—it's such a good story) of an ESP researcher who apparently did a comprehensive study with a large number of volunteers. A thousand or so, in fact. And he said that although most of the volunteers lacked any notable ESP talent, one in particular seemed to have it in spades. In fact, he said, he had done a statistical analysis on the results, and this volunteer had scored "at the three-sigma level."
What does that mean? It means that the results of his volunteers followed a bell-curve sort of distribution, which has a standard deviation. The standard deviation is a measure of the spread or width of the bell curve, and is denoted by the Greek letter sigma (σ). So a result that is 3σ above the average is very unusual indeed.
How unusual? Well, a 1σ result is high enough that we'd expect only one volunteer in six to score that high, just out of random chance. A 2σ result is high enough that we'd expect only one volunteer in forty to score that high. And a 3σ result is high enough that we'd expect only one volunteer in a thousand to score that high. So that must be significant, right? I mean, only one in a thousand volunteers could be expected to score that high by chance. Oh, except that there were a thousand volunteers...so...uhh, maybe it's not so significant after all.
OK, maybe that story is apocryphal; I couldn't find it in a Google link. (Except now that I've posted this story, I'll be able to find it—on my blog.) But there is this excellent xkcd comic, which makes exactly the same point.
The first time I was directly confronted with this was many years ago, when I was tutoring a family friend in probability and statistics. Her teacher had assigned her a worksheet, and one of the problems concerned airplane accidents:
A survey of U.S. airplane accidents included seven major accidents involving fatalities. Although the survey covered five airlines, four of the accidents involved a single airline: US Airways. Is this statistically significant at the 5% level?
When we say that something is statistically significant at a given probability level, that refers to something called the null hypothesis, a central notion in statistics, and the inspiration for the name of this blog. The exact interpretation of the null hypothesis depends on the kind of problem you're examining, but roughly speaking, it asserts that there is no correlation, that there is no effect to be measured, that everything observed is the result of random chance variation. One doesn't—in fact, can't—prove the null hypothesis; in a sense, it is not even really assumed. We just compare other hypotheses to it.

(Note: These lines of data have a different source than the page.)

| Compound | Case | Theory | Remark | Molecular adsorption energy (negative if bound) [eV] |
|---|---|---|---|---|
| β-Si3N4(0001) with 6.0 OH and 6.0 NH per nm², carrying the product of O-H* + MoOF4 → O-MoOF3* + HF | H2 adsorbed, cell footprint 1.50 nm² | r2SCAN+rVV10 | not checked against measurements; the precursor's own reaction is doubtful; the slab has a lower form | -0.10 |
| amorphous SiO₂ surface with an OH density of 4.1 nm⁻² | butylsilane adsorbed, cell footprint 1.45 nm² | rev-vdW-DF2//r2SCAN+rVV10 | not checked against measurements; one patch of a glass that a learned potential made; the slab has a lower form | -0.67 |
| bare C54-TiSi₂(001) slab | bis(2,4-dimethylpentadienyl)ruthenium adsorbed, cell footprint 1.57 nm² | rev-vdW-DF2//r2SCAN+rVV10 | not checked against measurements; crowded by its periodic images; includes a rearrangement of the surface; the adsorbed molecule has a nearly broken bond; the slab has a lower form | -3.51 |
| amorphous Ta₂O₅ surface with an OH density of 4.7 nm⁻² | tetrakis(dimethylamido)hafnium adsorbed on a full inhibitor layer of ethanol (bound by EtOH + OH* → C2H5O* + H2O; 4.7 per nm²), less one molecule per cell,, cell footprint 1.27 nm² | optB88-vdW//r2SCAN+rVV10 | not checked against measurements; one patch of a glass that a learned potential made; the slab has a lower form | -2.03 |
| pristine Cu(111) | HCOOH adsorbed, cell footprint 0.88 nm² | optB88-vdW//r2SCAN+rVV10 | not checked against measurements | -0.45 |
| pristine Ru(0001) | NH3 adsorbed on a full inhibitor layer of (dimethylamino)trimethylsilane (bound by SiMe3(NMe2) → SiC5H14N* + ½ H2; 1.9 per nm²), cell footprint 1.57 nm² | r2SCAN+rVV10 | this method missed its lab check on layers' densities and losses | -0.83 |
| amorphous Al2O3 with 7.2 OH per nm² | MoO2Cl2 adsorbed on a full inhibitor layer of iodoethane (bound by EtI + H* → C2H5* + HI; 4.5 per nm²), 1.11 nm² cell | rev-vdW-DF2//r2SCAN+rVV10 | not checked against measurements; one patch of a glass that a learned potential made; the slab has a lower form | -0.78 |
| TiN(111), with a full layer of O in the places of the next N, and H on one O in three | trimethoxy(propyl)silane adsorbed, 0.93 nm² cell | RPBE//r2SCAN+rVV10 | not checked against measurements; includes a surface proton's move | 0.06 |
| bare Mo(110) | tricarbonyl(cycloheptatriene)molybdenum adsorbed on a full inhibitor layer of pyridine (bound by pyridine → C5H4N* + ½ H2; 4.6 per nm²), 1.54 nm² cell | rev-vdW-DF2//r2SCAN+rVV10 | not checked against measurements | -0.54 |
| pristine W(110) | MoOF4 adsorbed on a full inhibitor layer of bis(dimethylamino)dimethylsilane (bound by SiMe2(NMe2)2 → SiC4H12N* + C2H6N*; 1.3 per nm²), less one molecule per cell,, cell footprint 1.48 nm² | rev-vdW-DF2//r2SCAN+rVV10 | not checked against measurements | -3.99 |
| amorphous HfO2 with 6.7 OH per nm² | dichlorobis(cyclopentadienyl)hafnium adsorbed on a full inhibitor layer of acetic acid (bound by AcOH + OH* → C2H3O2* + H2O; 6.7 per nm²), less one molecule per cell,, 1.19 nm² cell | r2SCAN+rVV10 | not checked against measurements; a better pose may have been missed; one patch of a glass that a learned potential made | -0.76 |
| amorphous TiO2 with 4.1 OH per nm² | tetrakis(dimethylamido)titanium adsorbed on a full inhibitor layer of (dimethylamino)trimethylsilane (bound by SiMe3(NMe2) + H* → SiC3H9* + C2H7N; 3.4 per nm²), less one molecule per cell,, 1.46 nm² cell | rev-vdW-DF2//r2SCAN+rVV10 | not checked against measurements; one patch of a glass that a learned potential made | -0.72 |
| dimerized Si(100)-(2×1) surface saturated with one Cl atom per dimer atom | GeH4 adsorbed, cell footprint 1.18 nm² | optB88-vdW//r2SCAN+rVV10 | not checked against measurements | -0.19 |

Computed values

## chalcopyrite ZnSnN2 (I-42d), (110) surface, 10.0 Å film
HSE12 results
calculated direct gap Eg,dir: 1.789 eV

Calculated properties

* 2H-MoSe2 (P63/mmc) with P on 1.56% of the Se sites (5.0×10²⁰ cm⁻³), bulk layered crystal, periodic array of neutral dopants, at the undoped r2SCAN+rVV10 lattice, no spin-orbit coupling: LAK on r2SCAN+rVV10 geometries (remark: not checked against measurements; the sampled k-points may miss some valleys) εv − εF for the undoped host with a jellium background at matched hole concentration 0.243 eV
* low-density a-InGaZnO4 containing one V_O, ρ = 5.24 g cm⁻³: DD-PBE0 + transition-state theory with r2SCAN prefactors (remark: a learned potential made the glass; not checked against measurements) sample-to-sample spread (σ) of the diffusion activation energy Ea, q = +2, over 100–400 °C 0.26 eV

First-principles data

Calculations on Hf4TiAl3C7 (space group P3m1, No. 156) with r²SCAN yield a B0 of 217 GPa.
Calculations on the (11-1) surface of FeSbO2F2 (space group C2/c) with r2SCAN+U yield an IP of 6.38 eV.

Computed values

AlRbSbH (R3m), (11-20) slab, 8.7 Å thick film | MACE-MPA-0 (machine-learned potential) | surface energy per unit area 0.34 J m-2
Ga2Pt7Ba3 (C2/m), (100) slab, 9.2 Å thick film | MACE-MPA-0 (machine-learned potential) | surface energy per unit area 0.90 J m-2
Al2O3 (P2_1/c), (001) slab, 5.0 Å thick film | r2SCAN+D3(BJ)-ATM | surface energy per unit area 1.16 J m-2; vs measured: Al2O3 (phase not stated): mean surface energy 0.905 J/m² (face)
TiCs2Br5I (I4mm), (100) slab, 11.5 Å thick film | LDA (remark: doubtful: it includes the strain energy of another functional's geometry) | surface energy per unit area 0.14 J m-2
Y2NiZn (P4/mmm), (110) surface, 7.2 Å film | SevenNet-0 (machine-learned potential) | surface energy per unit area 0.85 J m-2
AlZnMg3 (C2/m), (110) slab, 12.5 Å thick film | r2SCAN | surface energy per unit area 0.77 J m-2
SnAg3 (P6_3/mmc), (0001) slab, 9.5 Å thick film | PBEsol | surface energy per unit area 0.74 J m-2
CrV (Fd-3m), (111) slab, 6.6 Å thick film | MS-B86bl (remark: doubtful: it includes the strain energy of another functional's geometry) | surface energy per unit area 3.40 J m-2
Al5Co (P-3m1), (10-10) slab, 12.1 Å thick film | PET-OMat-S (machine-learned potential) | surface energy per unit area 0.97 J m-2
La4PdAg3 (P4/mmm), (110) surface, 10.6 Å film | HSE06 (remark: doubtful: it includes the strain energy of another functional's geometry) | surface energy per unit area 0.75 J m-2
BeSrAsH (P3m1), (11-20) slab, 9.9 Å thick film | MS-B86bl (remark: doubtful: it includes the strain energy of another functional's geometry) | surface energy per unit area 0.64 J m-2
Y2Pt6P (R-3m), (0001) surface, 11.3 Å film | N12 (remark: doubtful: it includes the strain energy of another functional's geometry) | surface energy per unit area 1.01 J m-2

Simulation summary

DFT (r2SCAN) run on BiO5Sr3 [#1] finished: volume = 17.1 Å³/atom
DFT (r2SCAN) run on Ga3Si2Ti [#51] finished: volume = 17.0 Å³/atom
r2SCAN+rVV10 run on O5Sb2Sn2 [#10] finished: volume = 15.5 Å³/atom
DFT (r2SCAN) run on Ba3KLa4O24V8 [#123] finished: volume = 11.8 Å³/atom
DFT (r2SCAN) run on MoN3Y2 [#6] finished: volume = 12.9 Å³/atom
DFT (PBEsol) run on BCoMn [#62] finished: volume = 8.8 Å³/atom
r2SCAN+rVV10 run on HfNb2O7 [#62] finished: volume = 12.2 Å³/atom
DFT (r2SCAN) run on ordered W0.5Mo1.5N3 [#189] finished: volume = 11.0 Å³/atom
DFT (r2SCAN) run on Ba3MnGe4Sb2 [Cmcm] finished: volume = 29.5 Å³/atom
DFT (r2SCAN) run on LuO3V [#62] finished: volume = 10.9 Å³/atom
r2SCAN+U run on F4Li2Zn [#227] finished: volume = 10.1 Å³/atom
hybrid DFT (HSE06) run on Cu3La2NaO6 [#123] finished: volume = 14.0 Å³/atom
DFT (r2SCAN) run on Pt2O3 [Cccm] finished: volume = 12.9 Å³/atom
r2SCAN+rVV10 run on Bi2IrO5 [#12] finished: volume = 14.5 Å³/atom
r2SCAN+rVV10 run on Sb5Sn3Ti [#218] finished: volume = 27.3 Å³/atom
r2SCAN+U run on Cu2O5S [#96] finished: volume = 10.8 Å³/atom; vs experiment: Cu2O5S (C2/m): volume = 11.94 Å³/atom (diffraction)
r2SCAN+U run on GeNiO2 [#1] finished: volume = 12.6 Å³/atom
DFT (r2SCAN) run on Cu2O4Si [#121] finished: volume = 11.4 Å³/atom
r2SCAN+U run on CoMnIn2O6 [Pm] finished: volume = 11.5 Å³/atom
hybrid DFT (HSE06) run on K5Ag6TbCu2F32 [P2] finished: volume = 16.7 Å³/atom
DFT (r2SCAN) run on NbNi2Ti [#6] finished: volume = 13.6 Å³/atom
r2SCAN+U run on CrIn2O3 [#8] finished: volume = 14.6 Å³/atom
r2SCAN+rVV10 run on O5Pt2Se [#2] finished: volume = 13.7 Å³/atom
DFT (r2SCAN) run on GaNTi [#156] finished: volume = 12.7 Å³/atom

So, in this case, the null hypothesis is that US Airways is not in fact more likely to have accidents than any other airline, that each accident is equally likely to involve any of the airlines. What we do then is to compute the probability that the pattern observed—four out of seven accidents involving US Airways—if the null hypothesis is presumed for the sake of argument to hold. If the resulting probability is less than 5% (1 in 20), then the observation is statistically significant at the 5% level. If the resulting probability is less than 1%, then the observation is statistically significant at the 1% level. And so on.
Well, let's go through the exercise. If there are five airlines, and seven accidents, and each accident is equally likely to involve any one of the five airlines (we'll assume for the time being that no accident involves more than one of the airlines), the probability we want is given by the binomial theorem:
P[US Airways is involved in four of seven accidents] = C(7,4) (1/5)^4 (4/5)^3 = 0.0287-
Since the probability is 2.87% < 5%, the observation is significant at the 5% level. Even if you add in the probability that they're involved in five or more accidents out of the seven, that probability only swells to 3.33%, so it's still significant at the 5% level.
Or so the teacher claimed. I wasn't so sure. I would say it depends a lot on what you're trying to determine, and here we get into an area where statistics is as much philosophy as it is mathematics and science.
The question is, why are you asking this question about US Airways? Is it because you have some other, material reason for doubting the safety of their flights? Or is it just the fact that four out of seven accidents involved them? This may seem like arguing about the number of angels that can dance on the head of a pin, but in truth, your approach to the question depends vitally on which it is. If it's because you have some other reason for suspecting US Airways—say, that they have shoddy maintenance records—then your line of reasoning is perfectly valid.
But if it's just the latter—if it's just a matter of noticing a cluster of US Airways accidents—then any airline at all might be the target of such a statistical analysis. We should then be asking what the probability is that any of the five airlines was involved in four (or more) of seven accidents. Since only one airline can be involved in four or more of the accidents, we can determine that probability very simply, by multiplying the single-airline probability by five, in which case we get 16.66%, which is decidedly not statistically significant. There's actually a one-in-six chance that some airline would be involved in four or more of seven accidents.
Why, that's only 1σ! Big deal!